Most men don't really take women seriously as a force to be reckoned with. But I
think that is an advantage because they let their guard down!
And I believe in being assertive but not aggressive. We have ladies who are absolutely
aggressive and it turns the men off. It is also a trend among women managers to prepare
themselves exceptionally well in case they are questioned on their ability. If they
know their stuff they slowly gain the respect of their male counterparts.
How would you profile the single woman in our society?
Veronica : I'm talking about the urban ladies and they are definitely
better educated. Most of them work for companies because their time is their own.
I would highly recommend single women to work for companies to gain more experience
and be more exposed.
What about their sexual relationships?
Veronica : Most of them are dating but unlike in the 70s and 80s very few actually
cohabitate with their partners these days. They may have boyfriends but they choose
to have their own households. Those who are professionals and in their 20s or early
30s are not ready to share their own space. They are financially independent and
have their own cars, homes, investments. They don't want to get into relationships
that will deprive them of what they already have unless there is something more to
the relationship.
Women have realised that relationships are not where you build yourself on. This
was what we used to do before. We depended on a relationship to further ourselves
but when that relationship fell apart, then we fell apart. This is no longer what
we all believe in. We build ourselves first so our relationships come and go. When
he walks away, yes, you hurt, and there is an emotional trauma but your life isn't
affected that much and you tend to bounce back faster. You tend to have better relationships,
not dependent relationships where one party depends on the other.
I don't believe in dependent or independent relationships. If you are both independent
then you don't need the relationship. But in inter-dependent relationships you start
building an equal relationship. For example, if I am going out tonight you have to
take care of dinner. I would do the same for you. We would both want to provide the
comforts of a home for each other, a loving environment. It can be something that
both parties can give.
Even a marriage now is a marriage of resources. I have my resources, and we combine
them to have a better lifestyle. It is not so much that I need to have things from
you any longer.
What about the divorcees? Are they handling their situation
much better in today's society?
Veronica: What I have seen in divorces is ladies who have careers of their
own are better off than those who are not working. For the latter, when the divorce
does take place they are shattered because they are financially and emotionally dependant
on their husbands so they don't handle the situation well. Then there is the bitterness
that all their years invested in homemaking have come to nothing.

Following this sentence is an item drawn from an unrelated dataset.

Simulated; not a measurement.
{"material": "Sb(0001) on NaCl(110) (rock salt structure)", "family": "metal films on oxides and halides", "design": {"metal": "Sb(0001)", "substrate": "NaCl(110)"}, "interface": "Sb(0001) on NaCl(110) (rock salt structure)", "metal_structure": "α-arsenic", "model": "A clean film on a clean face, at 0 K. It is strained to a common cell with at least six of its atoms to a layer, and never to a smaller one or a multiple of that, even where the two lattices match, so it usually meets the face at many different sites. The work of adhesion is the work to part them, or twice the metal's surface energy if that is less. The contact angle follows from it by the Young–Dupré equation.", "method": "r²SCAN+rVV10 with PAW at 450 eV, in the DFT code. The learned potential PET-MAD searched for the face's reconstruction and the film's placing, and DFT relaxed the lowest that it found, with the ceramic's lower half held and the film's outer layers rigid. There is no dipole correction. Each material's crystal and surface energy, and an insulator's band edges, were calculated once beforehand, and aren't among this design's timed runs.", "check_against_measurements": {"summary": "The work of adhesion was compared with published wetting, mostly read at second hand (Harding 1970, Ogino 1973, Li 1992, Gladkikh 2015, and others). Nearly all is of liquid drops, whose works were divided by 0.78, the median ratio of the liquids' measured tensions to the calculated surface energies. On 46 pairs, changes were 0.73 J/m² off, against 0.84 for predicting none, but changes of substrate alone were no better than predicting none, and Fe, Co and Ni on silica came out about 1 J/m² too low. So the least change is supported only for a change of metal. A single contact angle, fitted to all pairs, does better, at 0.60. Pairs that reacted in the laboratory were left out, though some are allowed here, such as Ti on MgO. The angle was not scored, and the height and the barrier are unchecked. Three pairs that were found later, on Y₂O₃ and BaTiO₃, were missed by 0.4 to 0.6 J/m², and leave those figures nearly as they are. Only 16 of the listed crystals were compared, so the rest are unchecked, as are films of Sb, Bi and compounds.", "properties": {"work of adhesion": {"bar": "missed, with an error in a change of 0.73 J/m² where at most 0.45 was allowed, and 73% of signs right where 80% were needed", "least_change_taken_as_resolved": "0.8 J/m²"}}, "failed": {"a work of adhesion's change between two substrates": "an error in a change of 0.68 J/m², against a bar of 0.45 and 0.60 for predicting no change"}}, "work_of_adhesion_J_per_m2": 0.26, "work_to_part_J_per_m2": 0.26, "work_to_part_before_sides_relax_J_per_m2": 0.27, "work_to_part_by_PET_MAD_J_per_m2": 0.14, "given_back_as_sides_relax_J_per_m2": {"film": 0.0, "ceramic": 0.0}, "contact_angle_degrees": 98, "metal_surface_energy_J_per_m2": 0.3, "ceramic_surface_energy_mean_of_both_faces_J_per_m2": 0.47, "first_layer_above_highest_ceramic_atom_angstrom": 2.98, "first_layer_to_nearest_ceramic_atom": {"Sb–Na": {"least_angstrom": 3.67, "mean_angstrom": 3.96, "film_atoms": 8, "film_atoms_near_the_least": 5, "near_means_within_angstrom": 0.35}, "Sb–Cl": {"least_angstrom": 3.58, "mean_angstrom": 3.91, "film_atoms": 8, "film_atoms_near_the_least": 4, "near_means_within_angstrom": 0.35}}, "in_the_top_angstrom_of_a_cell_of_the_bare_face": "1 Cl and 1 Na", "area_angstrom2": 131.5, "film_principal_strains": [0.0503, -0.0352], "angle_as_laid_between_film_shortest_in_plane_bond_and_face_shortest_repeat_degrees": 27.9, "k_mesh": [3, 2, 1], "electron_barrier_with_HSE06_edges_eV": 3.34, "ceramic_HSE06_gap_on_its_mesh_eV": 6.65, "barrier_range_over_the_middle_atoms_eV": 0.27, "barrier_definition": "The bulk's HSE06 conduction edge, lined up on the electrostatic potential at the slab's middle atoms, less the slab's r²SCAN+rVV10 Fermi level. The range is the span of those atoms' line-ups. That span is between single sites of a thin, relaxed slab, and isn't the mean's error. In 173 test designs the innermost atoms alone moved the mean by at most about 0.25 eV.", "bulk_HSE06_and_r2SCAN_edges_seconds_on_16_CPUs": 3, "crystals": ["Sb is indexed in R-3m, with a = 4.328 Å, c = 11.344 Å, as DFT relaxed it. It started from the Crystallography Open Database's entry 9009655, which PET-MAD relaxed first."], "structure_relaxed_by_PET_MAD": {"cell_angstrom": [[7.873, 0.0, 0.0], [0.0, 16.702, 0.0], [0.0, 0.0, 31.16]], "elements": ["Na", "Na", "Na", "Na", "Na", "Na", "Cl", "Cl", "Cl", "Cl", "Cl", "Cl", "Na", "Na", "Na", "Na", "Na", "Na", "Cl", "Cl", "Cl", "Cl", "Cl", "Cl", "Na", "Na", "Na", "Na", "Na", "Na", "Cl", "Cl", "Cl", "Cl", "Cl", "Cl", "Na", "Na", "Na", "Na", "Na", "Na", "Cl", "Cl", "Cl", "Cl", "Cl", "Cl", "Na", "Na", "Na", "Na", "Na", "Na", "Cl", "Cl", "Cl", "Cl", "Cl", "Cl", "Sb", "Sb", "Sb", "Sb", "Sb", "Sb", "Sb", "Sb", "Sb", "Sb", "Sb", "Sb", "Sb", "Sb", "Sb", "Sb", "Sb", "Sb", "Sb", "Sb", "Sb", "Sb", "Sb", "Sb", "Sb", "Sb", "Sb", "Sb", "Sb", "Sb", "Sb", "Sb", "Sb", "Sb", "Sb", "Sb", "Sb", "Sb", "Sb", "Sb", "Sb", "Sb", "Sb", "Sb", "Sb", "Sb", "Sb", "Sb"], "positions_angstrom": [[1.963, 2.788, 5.679], [1.963, 8.356, 5.679], [1.963, 13.923, 5.679], [5.9, 2.788, 5.679], [5.9, 8.356, 5.679], [5.9, 13.923, 5.679], [1.975, 16.701, 5.5], [1.975, 5.567, 5.5], [1.975, 11.134, 5.5], [5.912, 16.701, 5.5], [5.912, 5.567, 5.5], [5.912, 11.134, 5.5], [0.01, 0.002, 7.423], [0.01, 5.57, 7.423], [0.01, 11.137, 7.423], [3.946, 0.002, 7.423], [3.946, 5.57, 7.423], [3.946, 11.137, 7.423], [7.873, 2.784, 7.505], [7.873, 8.351, 7.505], [7.873, 13.918, 7.505], [3.936, 2.784, 7.505], [3.936, 8.351, 7.505], [3.936, 13.918, 7.505], [1.968, 2.784, 9.481], [1.968, 8.351, 9.481], [1.968, 13.918, 9.481], [5.905, 2.784, 9.481], [5.905, 8.351, 9.481], [5.905, 13.918, 9.481], [1.968, 0.0, 9.481], [1.968, 5.567, 9.481], [1.968, 11.134, 9.481], [5.905, 0.0, 9.481], [5.905, 5.567, 9.481], [5.905, 11.134, 9.481], [7.89, 0.003, 11.502], [7.886, 5.571, 11.51], [7.889, 11.132, 11.51], [3.95, 0.0, 11.509], [3.954, 5.568, 11.503], [3.953, 11.14, 11.51], [7.882, 2.79, 11.477], [7.886, 8.349, 11.485], [7.881, 13.916, 11.458], [3.946, 2.779, 11.477], [3.944, 8.355, 11.458], [3.949, 13.923, 11.485], [1.977, 2.78, 13.318], [2.0, 8.357, 13.317], [1.958, 13.924, 13.306], [5.914, 2.794, 13.321], [5.894, 8.351, 13.305], [5.936, 13.919, 13.316], [1.983, 16.699, 13.45], [2.009, 5.569, 13.46], [1.996, 11.138, 13.455], [5.947, 16.703, 13.459], [5.921, 5.574, 13.451], [5.931, 11.134, 13.456], [7.944, 18.494, 16.491], [11.883, 16.366, 16.468], [7.948, 22.653, 16.471], [11.878, 20.525, 16.491], [7.946, 26.782, 16.484], [11.88, 24.737, 16.503], [7.943, 30.983, 16.502], [11.882, 28.936, 16.485], [13.235, 18.459, 17.991], [9.298, 16.385, 17.939], [13.235, 22.637, 17.942], [9.297, 20.562, 17.992], [13.233, 26.827, 17.966], [9.304, 24.722, 18.012], [13.24, 31.0, 18.01], [9.295, 28.896, 17.966], [10.787, 18.466, 20.369], [6.85, 16.378, 20.369], [10.787, 22.641, 20.369], [6.85, 20.554, 20.369], [10.787, 26.817, 20.369], [6.85, 24.729, 20.369], [10.787, 30.992, 20.369], [6.85, 28.904, 20.369], [8.162, 18.466, 21.879], [12.099, 16.378, 21.879], [8.162, 22.641, 21.879], [12.099, 20.554, 21.879], [8.162, 26.817, 21.879], [12.099, 24.729, 21.879], [8.162, 30.992, 21.879], [12.099, 28.904, 21.879], [13.411, 18.466, 24.15], [9.474, 16.378, 24.15], [13.411, 22.641, 24.15], [9.474, 20.554, 24.15], [13.411, 26.817, 24.15], [9.474, 24.729, 24.15], [13.411, 30.992, 24.15], [9.474, 28.904, 24.15], [10.787, 18.466, 25.66], [6.85, 16.378, 25.66], [10.787, 22.641, 25.66], [6.85, 20.554, 25.66], [10.787, 26.817, 25.66], [6.85, 24.729, 25.66], [10.787, 30.992, 25.66], [6.85, 28.904, 25.66]]}, "structure_relaxed_by_DFT": {"cell_angstrom": [[7.873, 0.0, 0.0], [0.0, 16.702, 0.0], [0.0, 0.0, 31.16]], "elements": ["Na", "Na", "Na", "Na", "Na", "Na", "Cl", "Cl", "Cl", "Cl", "Cl", "Cl", "Na", "Na", "Na", "Na", "Na", "Na", "Cl", "Cl", "Cl", "Cl", "Cl", "Cl", "Na", "Na", "Na", "Na", "Na", "Na", "Cl", "Cl", "Cl", "Cl", "Cl", "Cl", "Na", "Na", "Na", "Na", "Na", "Na", "Cl", "Cl", "Cl", "Cl", "Cl", "Cl", "Na", "Na", "Na", "Na", "Na", "Na", "Cl", "Cl", "Cl", "Cl", "Cl", "Cl", "Sb", "Sb", "Sb", "Sb", "Sb", "Sb", "Sb", "Sb", "Sb", "Sb", "Sb", "Sb", "Sb", "Sb", "Sb", "Sb", "Sb", "Sb", "Sb", "Sb", "Sb", "Sb", "Sb", "Sb", "Sb", "Sb", "Sb", "Sb", "Sb", "Sb", "Sb", "Sb", "Sb", "Sb", "Sb", "Sb", "Sb", "Sb", "Sb", "Sb", "Sb", "Sb", "Sb", "Sb", "Sb", "Sb", "Sb", "Sb"], "positions_angstrom": [[1.963, 2.788, 5.679], [1.963, 8.356, 5.679], [1.963, 13.923, 5.679], [5.9, 2.788, 5.679], [5.9, 8.356, 5.679], [5.9, 13.923, 5.679], [1.975, 16.701, 5.5], [1.975, 5.567, 5.5], [1.975, 11.134, 5.5], [5.912, 16.701, 5.5], [5.912, 5.567, 5.5], [5.912, 11.134, 5.5], [0.01, 0.002, 7.423], [0.01, 5.57, 7.423], [0.01, 11.137, 7.423], [3.946, 0.002, 7.423], [3.946, 5.57, 7.423], [3.946, 11.137, 7.423], [7.873, 2.784, 7.505], [7.873, 8.351, 7.505], [7.873, 13.918, 7.505], [3.936, 2.784, 7.505], [3.936, 8.351, 7.505], [3.936, 13.918, 7.505], [1.968, 2.784, 9.481], [1.968, 8.351, 9.481], [1.968, 13.918, 9.481], [5.905, 2.784, 9.481], [5.905, 8.351, 9.481], [5.905, 13.918, 9.481], [1.968, 0.0, 9.481], [1.968, 5.567, 9.481], [1.968, 11.134, 9.481], [5.905, 0.0, 9.481], [5.905, 5.567, 9.481], [5.905, 11.134, 9.481], [7.884, 0.003, 11.516], [7.885, 5.569, 11.53], [7.885, 11.13, 11.522], [3.949, -0.001, 11.531], [3.946, 5.564, 11.515], [3.948, 11.139, 11.521], [7.878, 2.788, 11.478], [7.881, 8.349, 11.494], [7.877, 13.916, 11.463], [3.942, 2.779, 11.48], [3.94, 8.354, 11.462], [3.944, 13.921, 11.494], [1.972, 2.784, 13.359], [2.002, 8.352, 13.36], [1.95, 13.917, 13.351], [5.911, 2.785, 13.359], [5.885, 8.353, 13.349], [5.937, 13.916, 13.36], [1.971, 16.705, 13.441], [2.002, 5.568, 13.466], [1.989, 11.132, 13.455], [5.94, 16.702, 13.467], [5.907, 5.566, 13.439], [5.924, 11.138, 13.453], [7.921, 18.492, 16.449], [11.863, 16.362, 16.447], [7.926, 22.66, 16.447], [11.857, 20.526, 16.447], [7.924, 26.782, 16.441], [11.855, 24.738, 16.467], [7.918, 30.983, 16.466], [11.86, 28.94, 16.441], [13.196, 18.456, 17.962], [9.262, 16.385, 17.923], [13.198, 22.633, 17.923], [9.26, 20.564, 17.96], [13.199, 26.832, 17.931], [9.258, 24.727, 17.996], [13.195, 30.994, 17.995], [9.262, 28.889, 17.932], [10.796, 18.466, 20.309], [6.859, 16.378, 20.309], [10.796, 22.641, 20.309], [6.859, 20.554, 20.309], [10.796, 26.817, 20.309], [6.859, 24.729, 20.309], [10.796, 30.992, 20.309], [6.859, 28.904, 20.309], [8.171, 18.466, 21.82], [12.108, 16.378, 21.82], [8.171, 22.641, 21.82], [12.108, 20.554, 21.82], [8.171, 26.817, 21.82], [12.108, 24.729, 21.82], [8.171, 30.992, 21.82], [12.108, 28.904, 21.82], [13.42, 18.466, 24.091], [9.483, 16.378, 24.091], [13.42, 22.641, 24.091], [9.483, 20.554, 24.091], [13.42, 26.817, 24.091], [9.483, 24.729, 24.091], [13.42, 30.992, 24.091], [9.483, 28.904, 24.091], [10.796, 18.466, 25.601], [6.859, 16.378, 25.601], [10.796, 22.641, 25.601], [6.859, 20.554, 25.601], [10.796, 26.817, 25.601], [6.859, 24.729, 25.601], [10.796, 30.992, 25.601], [6.859, 28.904, 25.601]]}, "run_times": ["search of a film's placings with PET-MAD (108 atoms): 76 s on 16 vCPUs (AMD EPYC).", "r²SCAN+rVV10 relaxation of a slab, 5 runs (48 to 108 atoms): 45 to 396 s each on 16 vCPUs (AMD EPYC, Intel Xeon).", "r²SCAN+rVV10 levels of a slab (108 atoms): 87 s on 16 vCPUs (Intel Xeon)."]}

The career woman may be emotionally broken but she has responsibilities to her children,
she has her job and it is easier for her to get over it. Even in terms of the break
up itself it is less bitter for her.
The divorce rate is going up. Is it because it is more acceptable
now to have a divorce?
Veronica: Yes, and also because people don't work so hard at their marriage
anymore. A marriage is just a certification of a relationship. A relationship can
exist without a certification. If one party is not putting in her fair share of emotion
or time, or if the couple is not trying hard enough to understand each other, it
will fall apart. So people get disillusioned and divorce after ten or more years
of marriage as the spark has gone out of their relationship.
On the other hand a lot of marriages are staying together for a lot of other reasons.

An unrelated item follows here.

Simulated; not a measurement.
{"material": "amorphous Ca₀.₉Ti₀.₁O₁.₁ on 4H-SiC", "family": "amorphous insulators on GaN and silicon carbide", "design": {"channel": "4H-SiC", "host": "Ca", "guest": "Ti", "share": 0.1, "nitrogen": 0}, "what": "one periodic stack of amorphous Ca₀.₉Ti₀.₁O₁.₁ and 4H-SiC(0001), with two interfaces", "formula": "Ca44Ti5C120H24O66Si120", "method": "Quenched from the melt with the learned potential PET-MAD, and partly relaxed in r²SCAN with the channel's inner planes held. The barriers use this stack's line-up, HSE06 edges for the channel, and dielectric-dependent PBE0 edges for the vibrating glass. The channel is two mirrored halves, whose backs are capped with hydrogen and face each other across a gap.", "check_against_measurements": {"summary": "Barriers for holes were compared with 18 photoemission values from three groups, mostly of simple oxides on GaN. A change of insulator within one group's values was 0.63 eV off, against 1.03 eV for predicting no change, but among the metal oxides alone it was hardly better than predicting no change. Barriers for electrons failed the same check (1.6 eV off, no better than no change), and oxynitrides, the interface's own dipole and the other properties are unchecked.", "properties": {"barrier for holes": {"bar": "missed, with an error in a change of 0.63 eV, where 0.5 was allowed and predicting no change gives 1.03", "least_change_taken_as_resolved": "0.65 eV"}}, "failed": {"barrier for electrons": "an error in a change of 1.63 eV, against a bar of 0.50 and 1.60 for predicting no change"}}, "known_limit": "Against 12 measured cases on GaN and SiC, ten of this method's conduction edges were within about 0.8 eV, as often high as low. MgO's was about 3 eV too low, and that of an oxide of Al and Ti 1.5 eV too high. So a change in the barrier for electrons between insulators was no better than predicting none.", "caveats": ["By our own rule, a cell is partly crystallised if its cations' strongest Bragg peak is over half a perfect crystal's. Glassy ones have 0.15 to 0.4 of it, and some lie between.", "The hybrid's gaps of these glasses can miss those of real films by about 2 eV either way. Silica's is 9.9 eV against a measured 8.9 (Afanas'ev and Stesmans, 2000), and MgO's barriers on GaN are 2.3 eV for holes and 0.1 for electrons, against a measured 1.2 and 2.8 (Supardan and colleagues, 2019)."], "quench_ps": 13.8, "partly_crystallised": false, "strongest_bragg_peak_of_the_cations": 0.417, "barriers_ev": {"electrons": -0.417, "holes": 2.419}, "r2scan_gap_at_one_k_point_ev": 1.702, "largest_force_left_ev_angstrom": 0.043, "structure_from_learned_potential": {"lattice_angstrom": [[9.228, 5.328, 0.0], [-9.228, 5.328, 0.0], [0.0, 0.0, 52.757]], "sites_fractional": [["Si", 0.9993, 0.5075, 0.5205], ["Si", 0.1697, 0.8369, 0.5204], ["Si", 0.9989, 0.9959, 0.5209], ["Si", 0.1706, 0.3359, 0.5201], ["Si", 0.3328, 0.6643, 0.52], ["Si", 0.333, 0.169, 0.5121], ["Si", 0.5064, 0.5081, 0.5205], ["Si", 0.6677, 0.8482, 0.5202], ["Si", 0.4988, 0.0007, 0.5201], ["Si", 0.6627, 0.3256, 0.5207], ["Si", 0.8313, 0.669, 0.5208], ["Si", 0.845, 0.1754, 0.5207], ["C", 0.1688, 0.6708, 0.5078], ["C", 0.3346, 0.0025, 0.5069], ["C", 0.1639, 0.1654, 0.5074], ["C", 0.3369, 0.5002, 0.5077], ["C", 0.4968, 0.8348, 0.5075], ["C", 0.5019, 0.3371, 0.5078], ["C", 0.6685, 0.6755, 0.5082], ["C", 0.8394, 0.0063, 0.5078], ["C", 0.6699, 0.1651, 0.5083], ["C", 0.827, 0.4985, 0.5084], ["C", 0.001, 0.8323, 0.5081], ["C", 0.0063, 0.3414, 0.508], ["Si", 0.1667, 0.6671, 0.4722], ["Si", 0.3334, 0.9993, 0.471], ["Si", 0.1649, 0.1661, 0.4712], ["Si", 0.334, 0.5005, 0.4721], ["Si", 0.4995, 0.8335, 0.472], ["Si", 0.5013, 0.335, 0.4713], ["Si", 0.667, 0.6688, 0.4724], ["Si", 0.8342, 0.0009, 0.4722], ["Si", 0.6681, 0.1663, 0.4723], ["Si", 0.8321, 0.4995, 0.4725], ["Si", 0.9994, 0.8323, 0.4723], ["Si", 0.001, 0.3352, 0.4723], ["C", 0.1667, 0.5, 0.4599], ["C", 0.3333, 0.8333, 0.4599], ["C", 0.1667, 1.0, 0.4599], ["C", 0.3333, 0.3333, 0.4599], ["C", 0.5, 0.6667, 0.4599], ["C", 0.5, 0.1667, 0.4599], ["C", 0.6667, 0.5, 0.4599], ["C", 0.8333, 0.8333, 0.4599], ["C", 0.6667, 1.0, 0.4599], ["C", 0.8333, 0.3333, 0.4599], ["C", 0.0, 0.6667, 0.4599], ["C", 0.0, 0.1667, 0.4599], ["Si", 0.1667, 0.5, 0.424], ["Si", 0.3333, 0.8333, 0.424], ["Si", 0.1667, 1.0, 0.424], ["Si", 0.3333, 0.3333, 0.424], ["Si", 0.5, 0.6667, 0.424], ["Si", 0.5, 0.1667, 0.424], ["Si", 0.6667, 0.5, 0.424], ["Si", 0.8333, 0.8333, 0.424], ["Si", 0.6667, 1.0, 0.424], ["Si", 0.8333, 0.3333, 0.424], ["Si", 0.0, 0.6667, 0.424], ["Si", 0.0, 0.1667, 0.424], ["C", 0.1667, 0.6667, 0.412], ["C", 0.3333, 0.0, 0.412], ["C", 0.1667, 0.1667, 0.412], ["C", 0.3333, 0.5, 0.412], ["C", 0.5, 0.8333, 0.412], ["C", 0.5, 0.3333, 0.412], ["C", 0.6667, 0.6667, 0.412], ["C", 0.8333, 0.0, 0.412], ["C", 0.6667, 0.1667, 0.412], ["C", 0.8333, 0.5, 0.412], ["C", 0.0, 0.8333, 0.412], ["C", 0.0, 0.3333, 0.412], ["Si", 0.1667, 0.6667, 0.3763], ["Si", 0.3333, 0.0, 0.3763], ["Si", 0.1667, 0.1667, 0.3763], ["Si", 0.3333, 0.5, 0.3763], ["Si", 0.5, 0.8333, 0.3763], ["Si", 0.5, 0.3333, 0.3763], ["Si", 0.6667, 0.6667, 0.3763], ["Si", 0.8333, 0.0, 0.3763], ["Si", 0.6667, 0.1667, 0.3763], ["Si", 0.8333, 0.5, 0.3763], ["Si", 0.0, 0.8333, 0.3763], ["Si", 0.0, 0.3333, 0.3763], ["C", 1.0, 0.5, 0.3644], ["C", 0.1667, 0.8333, 0.3644], ["C", 0.0,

People just don't get divorced any more because there is no more love unless it becomes
emotionally unbearable to live within that relationship. I've seen so many marriages
which are actually functioning just based on companionship, joint resources. It would
be too messy to go through a divorce what with the children responsibilities, mortgages.
It would be a big strain on everybody. I see marriages existing just on those lines
and if people are sensible it works.